• _WHAT YOU HAVE TO DO_
Look below for the line that contains "- ordered Si0.5Ge0.5", then copy it and each following line exactly, through and including the line that contains "- α-disodium disulfide, at".
==== RAW DATA ====
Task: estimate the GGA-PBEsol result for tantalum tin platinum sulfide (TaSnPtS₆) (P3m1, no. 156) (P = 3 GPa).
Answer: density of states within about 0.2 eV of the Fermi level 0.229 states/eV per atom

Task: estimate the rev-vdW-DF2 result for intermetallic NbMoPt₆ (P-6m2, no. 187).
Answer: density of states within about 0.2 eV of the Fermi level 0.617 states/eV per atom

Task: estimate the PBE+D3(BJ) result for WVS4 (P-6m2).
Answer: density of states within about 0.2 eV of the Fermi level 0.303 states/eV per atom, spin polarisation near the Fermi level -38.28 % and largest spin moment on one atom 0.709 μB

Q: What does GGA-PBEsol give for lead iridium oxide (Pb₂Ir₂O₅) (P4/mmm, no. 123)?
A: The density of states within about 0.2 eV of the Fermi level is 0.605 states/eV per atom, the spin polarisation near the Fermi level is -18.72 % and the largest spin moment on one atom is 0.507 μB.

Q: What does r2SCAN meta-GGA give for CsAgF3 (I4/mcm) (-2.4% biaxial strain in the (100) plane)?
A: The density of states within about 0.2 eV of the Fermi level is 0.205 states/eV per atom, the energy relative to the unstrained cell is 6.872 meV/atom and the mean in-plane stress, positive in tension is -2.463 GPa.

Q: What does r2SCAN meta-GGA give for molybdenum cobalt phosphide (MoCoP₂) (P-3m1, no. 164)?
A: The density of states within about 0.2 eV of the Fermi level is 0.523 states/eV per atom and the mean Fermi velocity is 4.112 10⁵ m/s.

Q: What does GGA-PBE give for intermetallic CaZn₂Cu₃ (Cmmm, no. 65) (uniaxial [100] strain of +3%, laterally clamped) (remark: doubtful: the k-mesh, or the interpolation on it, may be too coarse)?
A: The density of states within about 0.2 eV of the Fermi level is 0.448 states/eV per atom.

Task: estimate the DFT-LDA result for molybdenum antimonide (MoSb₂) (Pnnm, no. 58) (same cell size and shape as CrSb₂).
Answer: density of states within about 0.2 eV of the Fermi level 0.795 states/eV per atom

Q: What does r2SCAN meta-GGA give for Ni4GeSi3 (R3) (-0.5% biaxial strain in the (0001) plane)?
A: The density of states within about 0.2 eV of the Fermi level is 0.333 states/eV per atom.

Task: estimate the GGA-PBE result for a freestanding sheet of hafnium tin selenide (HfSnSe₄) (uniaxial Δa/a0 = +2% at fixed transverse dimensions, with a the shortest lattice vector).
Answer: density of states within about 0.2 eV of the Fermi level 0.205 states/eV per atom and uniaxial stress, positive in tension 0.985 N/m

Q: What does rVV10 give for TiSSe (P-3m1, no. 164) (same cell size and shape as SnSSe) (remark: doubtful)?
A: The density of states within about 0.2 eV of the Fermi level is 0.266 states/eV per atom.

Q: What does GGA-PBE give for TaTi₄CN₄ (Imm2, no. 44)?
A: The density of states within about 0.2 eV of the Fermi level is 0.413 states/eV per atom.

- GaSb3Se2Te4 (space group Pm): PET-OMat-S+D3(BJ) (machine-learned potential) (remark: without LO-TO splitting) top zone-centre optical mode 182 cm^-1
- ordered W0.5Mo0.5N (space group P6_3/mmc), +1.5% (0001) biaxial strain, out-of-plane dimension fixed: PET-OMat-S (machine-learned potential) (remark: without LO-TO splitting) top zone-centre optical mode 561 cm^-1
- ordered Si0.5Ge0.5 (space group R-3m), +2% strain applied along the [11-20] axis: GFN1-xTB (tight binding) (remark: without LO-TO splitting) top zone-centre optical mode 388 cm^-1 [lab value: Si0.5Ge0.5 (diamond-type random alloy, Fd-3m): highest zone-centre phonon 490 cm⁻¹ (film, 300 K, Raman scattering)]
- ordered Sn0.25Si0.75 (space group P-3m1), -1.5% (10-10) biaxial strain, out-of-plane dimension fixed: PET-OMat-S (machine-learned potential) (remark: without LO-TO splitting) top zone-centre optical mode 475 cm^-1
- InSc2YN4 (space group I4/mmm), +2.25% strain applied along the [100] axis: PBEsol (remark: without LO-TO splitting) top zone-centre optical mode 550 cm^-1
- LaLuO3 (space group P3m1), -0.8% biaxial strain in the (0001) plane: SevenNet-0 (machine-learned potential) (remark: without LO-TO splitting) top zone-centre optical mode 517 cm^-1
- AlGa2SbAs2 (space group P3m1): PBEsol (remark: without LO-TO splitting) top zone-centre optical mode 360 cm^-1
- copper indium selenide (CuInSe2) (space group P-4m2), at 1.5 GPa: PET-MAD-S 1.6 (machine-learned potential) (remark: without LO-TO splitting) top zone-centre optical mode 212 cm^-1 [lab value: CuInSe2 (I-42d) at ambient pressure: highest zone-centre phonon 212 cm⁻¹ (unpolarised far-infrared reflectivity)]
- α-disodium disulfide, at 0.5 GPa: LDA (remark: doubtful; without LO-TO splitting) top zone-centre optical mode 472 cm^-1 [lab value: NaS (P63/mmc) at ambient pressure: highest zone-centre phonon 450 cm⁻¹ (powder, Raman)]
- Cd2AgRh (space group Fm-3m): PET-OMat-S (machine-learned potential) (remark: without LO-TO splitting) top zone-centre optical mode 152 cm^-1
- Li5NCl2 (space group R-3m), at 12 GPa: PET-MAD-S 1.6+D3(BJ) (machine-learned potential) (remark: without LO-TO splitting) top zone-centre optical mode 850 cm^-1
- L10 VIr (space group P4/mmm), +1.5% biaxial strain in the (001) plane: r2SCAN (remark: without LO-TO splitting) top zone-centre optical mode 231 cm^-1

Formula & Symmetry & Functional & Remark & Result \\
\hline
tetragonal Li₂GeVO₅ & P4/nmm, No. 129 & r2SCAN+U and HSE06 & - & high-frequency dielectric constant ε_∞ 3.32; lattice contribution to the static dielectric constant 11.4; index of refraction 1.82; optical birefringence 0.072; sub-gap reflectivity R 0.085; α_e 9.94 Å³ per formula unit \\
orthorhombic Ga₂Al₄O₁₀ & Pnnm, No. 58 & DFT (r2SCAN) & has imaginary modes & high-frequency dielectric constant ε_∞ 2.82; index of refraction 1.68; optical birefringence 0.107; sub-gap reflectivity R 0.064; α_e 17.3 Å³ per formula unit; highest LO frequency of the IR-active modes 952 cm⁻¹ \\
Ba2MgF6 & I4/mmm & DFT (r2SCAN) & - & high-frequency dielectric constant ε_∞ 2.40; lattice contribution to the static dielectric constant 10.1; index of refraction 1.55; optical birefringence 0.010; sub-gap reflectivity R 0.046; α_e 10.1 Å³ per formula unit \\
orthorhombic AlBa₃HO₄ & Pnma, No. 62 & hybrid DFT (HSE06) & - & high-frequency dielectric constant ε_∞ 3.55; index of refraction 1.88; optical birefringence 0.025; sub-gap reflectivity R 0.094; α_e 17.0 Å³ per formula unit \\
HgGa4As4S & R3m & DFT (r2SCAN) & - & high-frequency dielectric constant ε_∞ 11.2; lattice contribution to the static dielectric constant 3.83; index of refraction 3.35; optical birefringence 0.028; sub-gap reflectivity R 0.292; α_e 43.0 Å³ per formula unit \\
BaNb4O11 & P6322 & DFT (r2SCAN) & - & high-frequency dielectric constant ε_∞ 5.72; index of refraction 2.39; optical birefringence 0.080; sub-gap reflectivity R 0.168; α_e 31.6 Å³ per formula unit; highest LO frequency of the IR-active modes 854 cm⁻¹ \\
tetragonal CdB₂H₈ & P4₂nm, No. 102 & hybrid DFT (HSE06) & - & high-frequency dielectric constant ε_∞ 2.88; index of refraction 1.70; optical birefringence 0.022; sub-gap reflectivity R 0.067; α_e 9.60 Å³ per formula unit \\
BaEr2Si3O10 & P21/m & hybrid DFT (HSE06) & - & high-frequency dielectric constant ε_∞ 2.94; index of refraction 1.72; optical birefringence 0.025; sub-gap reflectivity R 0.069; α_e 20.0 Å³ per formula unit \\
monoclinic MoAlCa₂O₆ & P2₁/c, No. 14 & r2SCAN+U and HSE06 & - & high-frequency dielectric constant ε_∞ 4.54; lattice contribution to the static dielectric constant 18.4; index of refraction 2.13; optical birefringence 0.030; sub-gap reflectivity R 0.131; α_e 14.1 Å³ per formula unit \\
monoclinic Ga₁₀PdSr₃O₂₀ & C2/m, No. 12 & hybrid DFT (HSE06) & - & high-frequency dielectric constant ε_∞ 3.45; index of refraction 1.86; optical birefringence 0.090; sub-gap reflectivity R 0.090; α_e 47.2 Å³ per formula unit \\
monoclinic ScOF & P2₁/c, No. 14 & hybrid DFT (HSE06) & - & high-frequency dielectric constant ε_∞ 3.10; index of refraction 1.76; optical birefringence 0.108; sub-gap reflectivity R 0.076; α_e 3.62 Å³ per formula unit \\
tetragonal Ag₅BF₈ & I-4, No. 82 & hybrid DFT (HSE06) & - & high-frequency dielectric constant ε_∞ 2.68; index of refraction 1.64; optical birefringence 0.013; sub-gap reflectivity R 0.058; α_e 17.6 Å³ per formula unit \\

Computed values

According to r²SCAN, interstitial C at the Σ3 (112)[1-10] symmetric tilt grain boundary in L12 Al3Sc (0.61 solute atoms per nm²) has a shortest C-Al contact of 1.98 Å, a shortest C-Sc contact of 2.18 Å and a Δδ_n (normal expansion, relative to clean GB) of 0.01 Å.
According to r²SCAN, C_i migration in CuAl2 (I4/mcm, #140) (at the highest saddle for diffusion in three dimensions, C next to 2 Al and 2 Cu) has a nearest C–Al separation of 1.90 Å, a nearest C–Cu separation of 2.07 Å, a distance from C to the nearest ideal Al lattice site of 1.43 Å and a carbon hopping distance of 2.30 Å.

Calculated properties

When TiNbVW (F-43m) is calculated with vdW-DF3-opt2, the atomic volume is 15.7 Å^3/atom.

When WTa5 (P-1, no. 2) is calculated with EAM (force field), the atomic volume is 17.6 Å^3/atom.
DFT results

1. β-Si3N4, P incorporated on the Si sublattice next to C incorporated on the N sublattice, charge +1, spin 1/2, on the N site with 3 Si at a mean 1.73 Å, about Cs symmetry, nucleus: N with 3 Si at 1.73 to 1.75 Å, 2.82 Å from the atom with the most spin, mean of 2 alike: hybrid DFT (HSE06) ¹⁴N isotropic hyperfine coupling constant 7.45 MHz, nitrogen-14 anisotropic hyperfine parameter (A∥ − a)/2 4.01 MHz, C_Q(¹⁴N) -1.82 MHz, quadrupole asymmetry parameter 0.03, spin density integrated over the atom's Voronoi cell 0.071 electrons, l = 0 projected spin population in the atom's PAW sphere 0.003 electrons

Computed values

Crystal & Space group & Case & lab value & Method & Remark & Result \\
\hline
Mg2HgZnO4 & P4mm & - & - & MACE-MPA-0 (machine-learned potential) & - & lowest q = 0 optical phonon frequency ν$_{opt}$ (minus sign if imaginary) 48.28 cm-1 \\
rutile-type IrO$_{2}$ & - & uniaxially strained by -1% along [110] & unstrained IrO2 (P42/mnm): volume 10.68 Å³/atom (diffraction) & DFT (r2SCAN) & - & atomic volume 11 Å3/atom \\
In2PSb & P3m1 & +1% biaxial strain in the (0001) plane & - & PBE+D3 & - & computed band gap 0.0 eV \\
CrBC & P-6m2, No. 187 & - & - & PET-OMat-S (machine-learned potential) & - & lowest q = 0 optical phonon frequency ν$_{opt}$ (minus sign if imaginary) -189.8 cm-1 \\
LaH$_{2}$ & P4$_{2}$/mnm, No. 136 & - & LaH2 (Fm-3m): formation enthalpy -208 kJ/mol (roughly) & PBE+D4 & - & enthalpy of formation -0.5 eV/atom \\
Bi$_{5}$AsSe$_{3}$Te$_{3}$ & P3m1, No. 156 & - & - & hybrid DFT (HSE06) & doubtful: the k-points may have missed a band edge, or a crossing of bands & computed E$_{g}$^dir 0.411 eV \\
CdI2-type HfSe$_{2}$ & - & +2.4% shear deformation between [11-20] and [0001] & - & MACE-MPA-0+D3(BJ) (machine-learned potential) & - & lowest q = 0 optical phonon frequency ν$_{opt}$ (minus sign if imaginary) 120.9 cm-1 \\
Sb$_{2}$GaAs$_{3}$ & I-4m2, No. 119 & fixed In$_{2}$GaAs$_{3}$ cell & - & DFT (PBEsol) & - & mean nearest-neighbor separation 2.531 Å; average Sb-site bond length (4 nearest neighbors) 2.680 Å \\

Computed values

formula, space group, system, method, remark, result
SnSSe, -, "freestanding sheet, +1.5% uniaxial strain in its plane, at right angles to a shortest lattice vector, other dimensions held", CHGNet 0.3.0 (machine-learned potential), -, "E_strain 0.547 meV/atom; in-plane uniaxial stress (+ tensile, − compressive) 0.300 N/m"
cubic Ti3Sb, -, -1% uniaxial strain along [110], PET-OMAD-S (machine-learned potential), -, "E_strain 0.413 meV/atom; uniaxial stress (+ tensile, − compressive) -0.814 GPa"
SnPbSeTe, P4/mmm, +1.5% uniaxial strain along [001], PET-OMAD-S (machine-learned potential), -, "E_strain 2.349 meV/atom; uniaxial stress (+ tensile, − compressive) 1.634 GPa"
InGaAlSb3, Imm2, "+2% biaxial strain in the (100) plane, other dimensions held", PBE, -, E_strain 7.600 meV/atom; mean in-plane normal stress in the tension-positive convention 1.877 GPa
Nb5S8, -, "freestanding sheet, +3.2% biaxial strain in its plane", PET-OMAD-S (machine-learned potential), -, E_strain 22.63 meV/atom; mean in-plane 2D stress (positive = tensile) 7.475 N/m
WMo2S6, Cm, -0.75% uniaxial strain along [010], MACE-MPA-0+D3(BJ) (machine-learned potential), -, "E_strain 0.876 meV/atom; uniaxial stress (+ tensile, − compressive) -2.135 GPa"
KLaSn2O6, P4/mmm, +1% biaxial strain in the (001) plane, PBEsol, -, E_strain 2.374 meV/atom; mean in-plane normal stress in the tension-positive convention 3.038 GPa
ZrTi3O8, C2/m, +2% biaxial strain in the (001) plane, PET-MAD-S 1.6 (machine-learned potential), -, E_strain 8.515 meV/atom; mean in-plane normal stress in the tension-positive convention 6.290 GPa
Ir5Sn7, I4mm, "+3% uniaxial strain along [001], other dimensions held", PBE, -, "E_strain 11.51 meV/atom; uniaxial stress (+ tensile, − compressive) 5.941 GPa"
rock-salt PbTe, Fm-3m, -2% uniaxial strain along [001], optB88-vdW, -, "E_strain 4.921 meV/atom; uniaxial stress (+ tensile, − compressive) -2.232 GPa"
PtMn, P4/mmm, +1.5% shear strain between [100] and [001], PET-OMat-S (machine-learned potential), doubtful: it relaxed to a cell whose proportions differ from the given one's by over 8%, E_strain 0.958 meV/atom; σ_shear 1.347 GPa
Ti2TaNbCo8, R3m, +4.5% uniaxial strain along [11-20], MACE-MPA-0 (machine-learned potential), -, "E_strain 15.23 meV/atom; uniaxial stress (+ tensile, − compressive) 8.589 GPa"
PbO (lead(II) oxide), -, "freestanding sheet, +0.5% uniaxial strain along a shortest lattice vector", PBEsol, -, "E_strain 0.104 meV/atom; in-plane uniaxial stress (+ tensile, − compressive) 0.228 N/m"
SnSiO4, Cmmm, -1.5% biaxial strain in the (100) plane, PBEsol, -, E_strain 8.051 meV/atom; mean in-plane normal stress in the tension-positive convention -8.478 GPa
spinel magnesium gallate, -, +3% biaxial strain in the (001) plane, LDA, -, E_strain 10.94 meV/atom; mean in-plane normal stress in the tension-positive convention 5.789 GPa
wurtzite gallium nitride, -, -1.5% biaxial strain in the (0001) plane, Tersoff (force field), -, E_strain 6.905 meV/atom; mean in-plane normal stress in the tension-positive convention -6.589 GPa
====
• _SOLUTION TO THE PROBLEM_
- ordered Si0.5Ge0.5 (space group R-3m), +2% strain applied along the [11-20] axis: GFN1-xTB (tight binding) (remark: without LO-TO splitting) top zone-centre optical mode 388 cm^-1 [lab value: Si0.5Ge0.5 (diamond-type random alloy, Fd-3m): highest zone-centre phonon 490 cm⁻¹ (film, 300 K, Raman scattering)]
- ordered Sn0.25Si0.75 (space group P-3m1), -1.5% (10-10) biaxial strain, out-of-plane dimension fixed: PET-OMat-S (machine-learned potential) (remark: without LO-TO splitting) top zone-centre optical mode 475 cm^-1
- InSc2YN4 (space group I4/mmm), +2.25% strain applied along the [100] axis: PBEsol (remark: without LO-TO splitting) top zone-centre optical mode 550 cm^-1
- LaLuO3 (space group P3m1), -0.8% biaxial strain in the (0001) plane: SevenNet-0 (machine-learned potential) (remark: without LO-TO splitting) top zone-centre optical mode 517 cm^-1
- AlGa2SbAs2 (space group P3m1): PBEsol (remark: without LO-TO splitting) top zone-centre optical mode 360 cm^-1
- copper indium selenide (CuInSe2) (space group P-4m2), at 1.5 GPa: PET-MAD-S 1.6 (machine-learned potential) (remark: without LO-TO splitting) top zone-centre optical mode 212 cm^-1 [lab value: CuInSe2 (I-42d) at ambient pressure: highest zone-centre phonon 212 cm⁻¹ (unpolarised far-infrared reflectivity)]
- α-disodium disulfide, at 0.5 GPa: LDA (remark: doubtful; without LO-TO splitting) top zone-centre optical mode 472 cm^-1 [lab value: NaS (P63/mmc) at ambient pressure: highest zone-centre phonon 450 cm⁻¹ (powder, Raman)]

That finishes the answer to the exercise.